• [PROBLEM TO SOLVE] The entries below must be repeated exactly. None may be skipped.

• [Stored items from a collection]
╭──

At the r²SCAN level, anti-ThCr2Si2-type La2BiO2 (+1.6% (001) biaxial strain, out-of-plane dimension fixed) shows a lowest optical phonon at the zone centre (negative if imaginary) of 53.15 cm⁻¹.
According to PBE0, AlB2N3 (space group Cm) (-3% uniaxial strain along [100], other dimensions held) has a calculated smallest direct gap of 5.402 eV.
According to HSEsol, BaRuAs (space group P4/nmm, tetragonal) has a calculated band gap of 0.0 eV.
According to PBEsol, Na2CuAsS4 (space group I-42m) has an energy of formation of -0.5 eV/atom.
At the BEEF-vdW level, CaLaFe2C2 (space group Imma) shows an energy of formation of -0.1 eV/atom.
At the OFR2 level, TiCrMo (space group Imma, orthorhombic) shows a density of states within about 0.4 eV of the Fermi level of 0.691 states/eV per atom and an energy of mixing from TiCr2 and TiMo2 in the Fd-3m structure of 31.85 meV/atom.
According to PBEsol, Ti2MoZr6N3 (space group C2/m, monoclinic) (-2% uniaxial deformation along [010]) (remark: without LO-TO splitting) has a top optical phonon of 689 cm-1.
According to rVV10, CoPS4 (space group C2/m) has a hole mass (harmonic mean over directions) of 1.195 m_e, a shear modulus (Hill average) of 32.78 GPa, a Young's modulus (Hill average) of 80.74 GPa and a Poisson's ratio (Hill average) of 0.232.
At the LDA level, NiAl4 (space group R-3m) shows a calculated band gap of 0.0 eV.
At the PBEsol level, BeHg3S4 (space group P-43m, cubic) shows a longitudinal speed of sound in a polycrystal of 3.761 km/s, a transverse speed of sound in a polycrystal of 1.815 km/s and an elastic Debye temperature of 216.5 K.
According to PET-MAD-S 1.6 (machine-learned potential), Y2Ru2Zn (space group Immm, orthorhombic) has a volume of 20 Å³/atom.
According to r²SCAN, Ir2NiCuAl4 (space group Cmmm, orthorhombic) has an electron-phonon coupling constant λ of 0.237 and an electrons' mean free path at 300 K of 20.57 nm.
At the HSE06 level, Ag3Al5 (space group P-6m2, hexagonal) shows a calculated band gap of 0.0 eV.
At the vdW-DF2 level, MnZn3Te4 (space group P-42m) (+1.6% biaxial strain in the (110) plane, other dimensions held) shows a largest spin moment on one atom of 4.143 μB.
According to r²SCAN, CsInS2 (space group I-4m2, tetragonal) has a mean electron mass of 0.27 m_e.
According to MS-PBEl, MgCrBr6 (space group R-3, rhombohedral) (remark: doubtful: it includes the strain energy of another functional's geometry) has an energy of formation of -0.8 eV/atom.
At the r²SCAN level, AcCuOTe (space group P4/nmm, tetragonal) shows a mean electronic relative permittivity of 7.394 and a long-wavelength refractive index (mean over directions) of 2.719.
According to HSE06, Pb4CGe3 (space group Amm2, orthorhombic) has an energy of formation of 0.5 eV/atom.
At the r²SCAN level, SrZnTeO5 (space group C2/c, monoclinic) shows a volume of 14 Å³/atom.
At the HSE06 level, GaAlB2N4 (space group Cm, monoclinic) ((100)-plane biaxial strain: -0.8%) shows a calculated smallest direct gap of 5.457 eV.
According to PBEsol, CdZn4Te5 (space group R3m, rhombohedral) has a bulk modulus of 48 GPa.
At the r²SCAN level, CuAsS (space group Pmn21, orthorhombic) shows a phonon-limited resistivity at 300 K of 35 μΩ cm.
According to mBEEF, scheelite-type LuVO4 (space group I41/a, tetragonal) ((110)-plane biaxial strain: +0.5%) has a calculated smallest direct gap of 2.869 eV. As measured, unstrained LuVO4 (I41/amd) has a band gap of 3.76 eV (optical absorption).
According to HISS+SOC, W4Si3Ge5 (space group Imm2, orthorhombic) (under 15 GPa pressure) has a calculated band gap of 0.0 eV.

╰──

• [TASK ANSWER]
At the r²SCAN level, anti-ThCr2Si2-type La2BiO2 (+1.6% (001) biaxial strain, out-of-plane dimension fixed) shows a lowest optical phonon at the zone centre (negative if imaginary) of 53.15 cm⁻¹.
According to PBE0, AlB2N3 (space group Cm) (-3% uniaxial strain along [100], other dimensions held) has a calculated smallest direct gap of 5.402 eV.
According to HSEsol, BaRuAs (space group P4/nmm, tetragonal) has a calculated band gap of 0.0 eV.
According to PBEsol, Na2CuAsS4 (space group I-42m) has an energy of formation of -0.5 eV/atom.
At the BEEF-vdW level, CaLaFe2C2 (space group Imma) shows an energy of formation of -0.1 eV/atom.
At the OFR2 level, TiCrMo (space group Imma, orthorhombic) shows a density of states within about 0.4 eV of the Fermi level of 0.691 states/eV per atom and an energy of mixing from TiCr2 and TiMo2 in the Fd-3m structure of 31.85 meV/atom.
According to PBEsol, Ti2MoZr6N3 (space group C2/m, monoclinic) (-2% uniaxial deformation along [010]) (remark: without LO-TO splitting) has a top optical phonon of 689 cm-1.
According to rVV10, CoPS4 (space group C2/m) has a hole mass (harmonic mean over directions) of 1.195 m_e, a shear modulus (Hill average) of 32.78 GPa, a Young's modulus (Hill average) of 80.74 GPa and a Poisson's ratio (Hill average) of 0.232.
At the LDA level, NiAl4 (space group R-3m) shows a calculated band gap of 0.0 eV.
At the PBEsol level, BeHg3S4 (space group P-43m, cubic) shows a longitudinal speed of sound in a polycrystal of 3.761 km/s, a transverse speed of sound in a polycrystal of 1.815 km/s and an elastic Debye temperature of 216.5 K.
According to PET-MAD-S 1.6 (machine-learned potential), Y2Ru2Zn (space group Immm, orthorhombic) has a volume of 20 Å³/atom.
According to r²SCAN, Ir2NiCuAl4 (space group Cmmm, orthorhombic) has an electron-phonon coupling constant λ of 0.237 and an electrons' mean free path at 300 K of 20.57 nm.
At the HSE06 level, Ag3Al5 (space group P-6m2, hexagonal) shows a calculated band gap of 0.0 eV.
At the vdW-DF2 level, MnZn3Te4 (space group P-42m) (+1.6% biaxial strain in the (110) plane, other dimensions held) shows a largest spin moment on one atom of 4.143 μB.
According to r²SCAN, CsInS2 (space group I-4m2, tetragonal) has a mean electron mass of 0.27 m_e.
According to MS-PBEl, MgCrBr6 (space group R-3, rhombohedral) (remark: doubtful: it includes the strain energy of another functional's geometry) has an energy of formation of -0.8 eV/atom.
At the r²SCAN level, AcCuOTe (space group P4/nmm, tetragonal) shows a mean electronic relative permittivity of 7.394 and a long-wavelength refractive index (mean over directions) of 2.719.
According to HSE06, Pb4CGe3 (space group Amm2, orthorhombic) has an energy of formation of 0.5 eV/atom.
At the r²SCAN level, SrZnTeO5 (space group C2/c, monoclinic) shows a volume of 14 Å³/atom.
At the HSE06 level, GaAlB2N4 (space group Cm, monoclinic) ((100)-plane biaxial strain: -0.8%) shows a calculated smallest direct gap of 5.457 eV.
According to PBEsol, CdZn4Te5 (space group R3m, rhombohedral) has a bulk modulus of 48 GPa.
At the r²SCAN level, CuAsS (space group Pmn21, orthorhombic) shows a phonon-limited resistivity at 300 K of 35 μΩ cm.
According to mBEEF, scheelite-type LuVO4 (space group I41/a, tetragonal) ((110)-plane biaxial strain: +0.5%) has a calculated smallest direct gap of 2.869 eV. As measured, unstrained LuVO4 (I41/amd) has a band gap of 3.76 eV (optical absorption).
According to HISS+SOC, W4Si3Ge5 (space group Imm2, orthorhombic) (under 15 GPa pressure) has a calculated band gap of 0.0 eV.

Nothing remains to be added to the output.